Decision Making - My Second Brain

Decision Making - My Second Brain

Building solid functional software and high-performance teams requires a treasure trove of information and insights, enabling informed decisions to be made promptly.

Considering the many options available to achieve these desired outcomes in the current engineering landscape can overwhelm the people who need to make such decisions. Frequently, it results in a decision-making process taking longer than expected or, worse, no decision made.

Maintaining a mindset of continuous learning, minimising blind spots ('unknown unknowns'), and staying up-to-date with the ever-changing landscape while embracing both the brand new and the evolving old limits how much information one can retain.

A Question?

If I asked you what you ate for dinner 90 days ago, could you recall it from memory? Did you eat dinner 90 days ago?

This question highlights a common failure of our human memory. As more time passes, the more cloudy or forgotten low-level details become.

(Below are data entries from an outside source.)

| 31 | 46 | 45 |
| 32 | 46 | 46 |
| 33 | 47 | 47 |
| 34 | 48 | 47 |
| 35 | 48 | 48 |
| 36 | 49 | 48 |
| 37 | 49 | 49 |
| 38 | 50 | 50 |
| 39 | 51 | 51 |
| 40 | 51 | 51 |
| 41 | 52 | 52 |
| 42 | 54 | 53 |
| 43 | 54 | 53 |
| 44 | 55 | 55 |
| 45 | 55 | 55 |
| 46 | 56 | 55 |
| 47 | 57 | 56 |
| 48 | 57 | 57 |
| 49 | 58 | 57 |
| 50 | 59 | 59 |
| 51 | 59 | 59 |
| 52 | 60 | 60 |
| 53 | 61 | 61 |
| 54 | 62 | 61 |
| 55 | 62 | 62 |
| 56 | 62 | 62 |
| 57 | 63 | 63 |
| 58 | 64 | 63 |
| 59 | 64 | 64 |
| 60 | 65 | 64 |
| 61 | 65 | 65 |
| 62 | 66 | 66 |
| 63 | 66 | 66 |
| 64 | 68 | 67 |
| 65 | 69 | 68 |
| 66 | 69 | 69 |
| 67 | 70 | 69 |
| 68 | 70 | 70 |
| 69 | 71 | 70 |
| 70 | 72 | 71 |
| 71 | 72 | 71 |
| 72 | 72 | 72 |
| 73 | 72 | 72 |
| 74 | 73 | 73 |
| 75 | 73 | 73 |
| 76 | 75 | 73 |
| 77 | 75 | 75 |
| 78 | 76 | 75 |
| 79 | 77 | 75 |
| 80 | 77 | 76 |
| 81 | 78 | 77 |
| 82 | 78 | 77 |
| 83 | 79 | 78 |
| 84 | 80 | 79 |
| 85 | 80 | 79 |
| 86 | 81 | 80 |
| 87 | 81 | 80 |
| 88 | 82 | 81 |
| 89 | 82 | 81 |
| 90 | 83 | 83 |
| 91 | 84 | 84 |
| 92 | 84 | 84 |
| 93 | 85 | 84 |
| 94 | 85 | 85 |
| 95 | 86 | 86 |
| 96 | 87 | 87 |
| 97 | 88 | 87 |
| 98 | 88 | 88 |
| 99 | 90 | 89 |
| 100 | 90 | 90 |
| 101 | 91 | 91 |
| 102 | 92 | 91 |
| 103 | 92 | 93 |
| 104 | 93 | 93 |
| 105 | 94 | 94 |
| 106 | 94 | 94 |
| 107 | 95 | 95 |
| 108 | 96 | 96 |
| 109 | 97 | 97 |
| 110 | 98 | 98 |
| 111 | 100 | 100 |
| 112 | 101 | 101 |
| 113 | 101 | 101 |
| 114 | 101 | 102 |
| 115 | 102 | 102 |
| 116 | 103 | 104 |
| 117 | 104 | 104 |
| 118 | 104 | 105 |
| 119 | 105 | 105 |
| 120 | 106 | 107 |
| 121 | 107 | 107 |
| 122 | 108 | 109 |
| 123 | 109 | 109 |
| 124 | 109 | 110 |
| 125 | 110 | 110 |
| 126 | 110 | 111 |
| 127 | 111 | 112 |
| 128 | 112 | 112 |
| 129 | 113 | 113 |
| 130 | 113 | 113 |
| 131 | 113 | 114 |
| 132 | 115 | 115 |
| 133 | 115 | 116 |
| 134 | 116 | 116 |
| 135 | 117 | 117 |
| 136 | 117 | 118 |
| 137 | 118 | 119 |
| 138 | 120 | 120 |
| 139 | 120 | 121 |
| 140 | 120 | 122 |
| 141 | 122 | 122 |
| 142 | 122 | 123 |
| 143 | 124 | 124 |
| 144 | 124 | 124 |
| 145 | 124 | 125 |
| 146 | 125 | 126 |
| 147 | 126 | 127 |
| 148 | 126 | 128 |
| 149 | 128 | 128 |
| 150 | 128 | 129 |
| 151 | 129 | 130 |
| 152 | 130 | 131 |
| 153 | 131 | 132 |
| 154 | 131 | 132 |
| 155 | 133 | 135 |
| 156 | 134 | 136 |
| 157 | 134 | 136 |
| 158 | 137 | 138 |
| 159 | 138 | 141 |
| 160 | 139 | 141 |
| 161 | 140 | 142 |
| 162 | 141 | 143 |
| 163 | 141 | 145 |
| 164 | 145 | 147 |
| 165 | 147 | 149 |
| 166 | 148 | 150 |
| 167 | 151 | 154 |
| 168 | 154 | 156 |
| 169 | 154 | 157 |
| 170 | 157 | 158 |
| 171 | 159 | 160 |
| 172 | 161 | 163 |
| 173 | 163 | 167 |
| 174 | 168 | 172 |
| 175 | 182 | 187 |
| 176 | 186 | 191 |
| 177 | 196 | 196 |
| 178 | 201 | 206 |
| 179 | 222 | 227 |
| 180 | 270 | 272 |
| 181 | 311 | 318 |
| 182 | 346 | 349 |
| 183 | 381 | 392 |
| 184 | 408 | 404 |
| 185 | 460 | 466 |
| 186 | 467 | 476 |
| 187 | 473 | 482 |
| 188 | 535 | 545 |
| 189 | 547 | 557 |

Paired in order of frequency, the learned potential's 189 optical modes differ from DFT's by 2 cm⁻¹ in root mean square, and by 11 at most. Above 100 cm⁻¹ the potential is 0.9% higher at the median. Its lowest is 15 cm⁻¹ and its highest 557. Each method is on its own relaxed cell.

| 3.75 | 0.48 | 0.36 | 0.04 | 0.26 | 0.02 | 0.46 | 0.05 | 0 | 0.59 | 0.04 | 4.60 | 3.07 | 6.58 | 0 | 1.72 | 0 | 4.61 | 0.79 | 0 | 9.23 | 3.25 | 0 | 0 | 5.63 | 0.06 | 1.01 | 5.69 | 0 |
| 3.85 | 0.49 | 0.42 | 0.09 | 0.41 | 0.06 | 0.35 | 0.08 | 0 | 0.87 | 0.01 | 3.62 | 2.59 | 8.13 | 0 | 3.28 | 0 | 3.68 | 2.01 | 0 | 12.54 | 3.05 | 0 | 0 | 5.48 | 0.31 | 1.36 | 5.08 | 0 |
| 3.95 | 0.59 | 0.62 | 0.21 | 0.61 | 0.14 | 0.26 | 0.18 | 0 | 1.00 | 0.04 | 2.48 | 2.19 | 5.98 | 0 | 3.34 | 0 | 2.73 | 4.79 | 0 | 10.51 | 2.76 | 0 | 0 | 4.39 | 1.94 | 1.81 | 3.77 | 0 |
| 4.05 | 0.62 | 0.94 | 0.39 | 0.94 | 0.35 | 0.23 | 0.28 | 0 | 0.88 | 0.14 | 1.10 | 1.73 | 4.05 | 0 | 3.96 | 0 | 1.43 | 6.45 | 0 | 6.23 | 2.26 | 0 | 0 | 2.88 | 5.23 | 2.01 | 2.57 | 0 |
| 4.15 | 0.70 | 1.32 | 0.58 | 1.28 | 0.56 | 0.24 | 0.59 | 0.02 | 0.94 | 0.26 | 0.34 | 1.37 | 1.58 | 0 | 3.57 | 0 | 0.96 | 7.26 | 0 | 2.89 | 1.62 | 0 | 0 | 2.06 | 8.06 | 2.08 | 1.63 | 0 |
| 4.25 | 0.76 | 1.62 | 0.95 | 1.54 | 1.04 | 0.28 | 0.93 | 0.04 | 0.75 | 0.47 | 0.15 | 0.90 | 0.80 | 0 | 3.01 | 0 | 0.42 | 6.40 | 0 | 1.05 | 1.13 | 0 | 0 | 0.99 | 8.88 | 2.04 | 0.78 | 0 |
| 4.35 | 0.77 | 1.90 | 1.43 | 1.85 | 1.59 | 0.35 | 1.35 | 0.28 | 0.76 | 1.10 | 0.07 | 0.58 | 0.45 | 0 | 2.38 | 0 | 0.21 | 5.92 | 0 | 0.41 | 0.68 | 0 | 0 | 0.46 | 7.01 | 1.99 | 0.35 | 0 |
| 4.45 | 0.79 | 1.96 | 1.66 | 1.92 | 2.17 | 0.44 | 1.93 | 0.70 | 0.54 | 1.66 | 0 | 0.29 | 0.03 | 0 | 2.23 | 0 | 0.11 | 3.74 | 0 | 0.03 | 0.38 | 0 | 0 | 0.25 | 5.30 | 1.75 | 0.16 | 0 |
| 4.55 | 0.84 | 1.86 | 2.08 | 1.87 | 2.56 | 0.57 | 2.39 | 1.14 | 0.70 | 2.50 | 0.03 | 0.20 | 0.09 | 0 | 2.50 | 0 | 0.06 | 1.94 | 0.22 | 0.07 | 0.18 | 0 | 0 | 0.14 | 2.13 | 1.50 | 0.08 | 0 |
| 4.65 | 0.92 | 1.62 | 2.26 | 1.66 | 2.82 | 0.72 | 2.56 | 1.97 | 0.85 | 3.40 | 0.01 | 0.10 | 0 | 0 | 2.74 | 0 | 0.03 | 1.19 | 0.34 | 0.08 | 0.08 | 0 | 0 | 0.05 | 0.81 | 1.21 | 0.04 | 0 |
| 4.75 | 1.02 | 1.30 | 2.21 | 1.40 | 2.59 | 0.96 | 2.69 | 1.99 | 0.71 | 4.31 | 0.03 | 0.05 | 0 | 0 | 2.59 | 0 | 0 | 0.45 | 1.03 | 0.03 | 0.04 | 0 | 0 | 0.02 | 0.43 | 0.87 | 0.01 | 0 |
| 4.85 | 1.13 | 1.13 | 2.09 | 1.17 | 2.27 | 1.21 | 2.32 | 2.61 | 0.70 | 3.88 | 0.07 | 0.02 | 0 | 0 | 2.36 | 0 | 0 | 0.16 | 1.25 | 0.05 | 0.02 | 0 | 0 | 0.01 | 0.22 | 0.64 | 0 | 0 |
| 4.95 | 1.22 | 0.95 | 1.90 | 0.97 | 1.85 | 1.42 | 1.85 | 2.29 | 0.99 | 3.53 | 0.03 | 0.01 | 0 | 0 | 1.94 | 0 | 0 | 0.09 | 1.79 | 0.05 | 0.01 | 0.01 | 0 | 0 | 0.04 | 0.40 | 0 | 0 |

A second brain approach can help us fill in the missing parts in this case. We could answer the question if we had a calendar event with a restaurant reservation. 'Oh, you ate at a restaurant that evening.' Maybe you took a food picture as you were particularly proud of this meal.

However, an important thing to consider is whether you need an answer to this question. It is likely necessary if you're watching your diet closely.

We should only keep hold of information that is beneficial for our needs. We don't need to hold onto unimportant details.

Effective Memory Usage

I hold on to many high-level concepts with low cardinality to form part of my quick action toolkit while only keeping a much smaller amount of very low-level details with very high cardinality to support my maker execution.

High-Level Concepts

These high-level concepts empower decision-making because they form the I know it exists, the why, the when to apply and the most common problems that will catch you out. However, if I need to move into maker mode, it would take time to refresh the low-level details.

This high-level view is frequently more than enough detail in a leadership position as you will delegate the low-level details and execution.


Let's consider an example where we can apply these high-level concepts.

Requirement: We must allow external traffic to invoke internal microservice APIs.

Pulling from our high-level toolkit, we can paint a picture of options and things we need to consider.

  • What type of APIs do our microservice currently expose REST, gRPC or GraphQL?
    • Do we need a translation layer?
  • What are the authentication requirements, OAuth, API keys or OpenID?
  • Should we use a plain API Gateway, or would a Backend For Frontend (BFF) gateway be more suitable?
  • Should we use a SaaS or self-host?
    • If so which one AWS API Gateway or Kong API Gateway?
  • How will it be documented? OpenAPI?

The items marked in bold form part of the high-level concept pool. For example, with REST, we aren't concerned with implementing a 4xx response to align with a REST standard. Instead, the details of whether we're using REST may impact the decisions we need to make with how we produce the documentation.

Low-Level Details

Low-level details focus on the short term to execute the current task(s) at hand; these are the specific details of the problem.

These details are often required in the short term to deliver a given feature, e.g. the terraform definition to create some new infra.

These low-level details will be the core foundations to form your high-level concepts. Early on in your career, you will have a much larger focus on these very low-level details.


Let's consider an example where we can apply these low-level details.

Requirement: We must send a welcome email when new users register.

When applying low-level details, we think of boots on the ground as part of the delivery and much shorter timelines.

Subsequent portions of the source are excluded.